Samuel Goudsmit
Award Name : National Medal of Science
Year of Award : 1976
Award for : Physics
Location : The Hague, South Holland, Netherlands
Samuel Goudsmit was a Dutch-American physicist famous for jointly proposing the concept of electron spin with George Eugene Uhlenbeck in 1925. He was born on July 11, 1902, The Hague, Netherlands. Goudsmit studied physics at the University of Leiden under Paul Ehrenfest, where he obtained his PhD in 1927. After receiving his PhD, Goudsmit served as a Professor at the University of Michigan between 1927 and 1946. In 1930 he co-authored a text with Linus Pauling titled The Structure of Line Spectra. During World War II he worked at the Massachusetts Institute of Technology. After the war he was briefly a professor at Northwestern University and from 1948-1970 was a senior scientist at the Brookhaven National Laboratory, chairing the Physics Department 1952-1960. He meanwhile became well known as the Editor-in-chief of the leading physics journal Physical Review, published by the American Physical Society.
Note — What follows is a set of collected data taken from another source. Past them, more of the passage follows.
Simulation summary

tetragonal CsRbMnHgF₆ (P4₂/mmc, #131) was studied in MACE-MPA-0+D3(BJ) (machine-learned potential), where its polycrystalline shear wave velocity equals 2.171 km s⁻¹ and its Debye temperature ΘD from the average sound velocity equals 277.1 K.
Within DFT-LDA, orthorhombic In₃AlP₃Sb (Amm2, #38) is found to have a polycrystalline shear wave velocity of 2.630 km s⁻¹ and a Debye temperature ΘD from the average sound velocity of 296.2 K.
Within SevenNet-0 (machine-learned potential), cubic TiCrC₂ (Fd-3m, #227) is found to have a polycrystalline shear wave velocity of 4.349 km s⁻¹ and a Debye temperature ΘD from the average sound velocity of 692.2 K.
orthorhombic Sn₂GeSiO₈ (Cmm2, #35) was studied in GGA-PBEsol, where its polycrystalline shear wave velocity equals 4.319 km s⁻¹ and its Debye temperature ΘD from the average sound velocity equals 657.5 K.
Calculated properties

In2GaAl3As6 (P3m1), neutral As interstitial, 36-atom cell, from the pure elements
functional: PET-OMat-S+D3(BJ) (machine-learned potential)
formation energy: 2.5 eV

Ca2H3Br (P-3m1), neutral Ca interstitial, 54-atom cell, from the pure elements
functional: MACE-MPA-0 (machine-learned potential)
formation energy: 3.1 eV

Calculated properties

gaseous TaMe4, name: tetramethyltantalum
functional: ωB97M-V//ωB97X-D3(BJ)
remark: not checked against measurements; a structure keeps a stray imaginary mode
vertical ionisation energy (VIE): 6.12 eV
IP_ad: 5.71 eV
vertical electron affinity EA_v: 0.01 eV
EA_adiab: 0.19 eV

gaseous CrO2HEt, name: ethylhydridodioxochromium
functional: ωB97M-V//ωB97X-D3(BJ)
remark: not checked against measurements; the double hybrid and the other functionals disagree
vertical ionisation energy (VIE): 10.59 eV

gaseous CO(OH)2, name: carbonic acid
functional: B2GP-PLYP-D3(BJ)//ωB97X-D3(BJ)
vertical ionisation energy (VIE): 11.70 eV
IP_ad: 11.15 eV

gaseous WCp(NO), name: (cyclopentadienyl)(nitrosyl)tungsten
functional: ωB97M-V//ωB97X-D3(BJ)
remark: not checked against measurements; a ground state's spin is unsure; spin-contaminated
vertical ionisation energy (VIE): 6.68 eV
IP_ad: 6.54 eV
vertical electron affinity EA_v: 1.21 eV
EA_adiab: 1.39 eV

In July 1958 he started the journal Physical Review Letters.[6] On his retirement as editor in 1974, Goudsmit moved to the faculty of the University of Nevada in Reno, where he remained until his death four years later. Goudsmit was a recipient of the O.B.E. (1948), of the Medal of Freedom, of the Karl Taylor Compton Medal of the American Institute of Physics (1974), and of the U.S. National Medal of Science (1976) He was a fellow of the American Physical Society, the National Academy of Science (elected 1947), and the Netherlands Physical Society. He was a member of the American Philosophical Society and the American Academy of Arts and Sciences.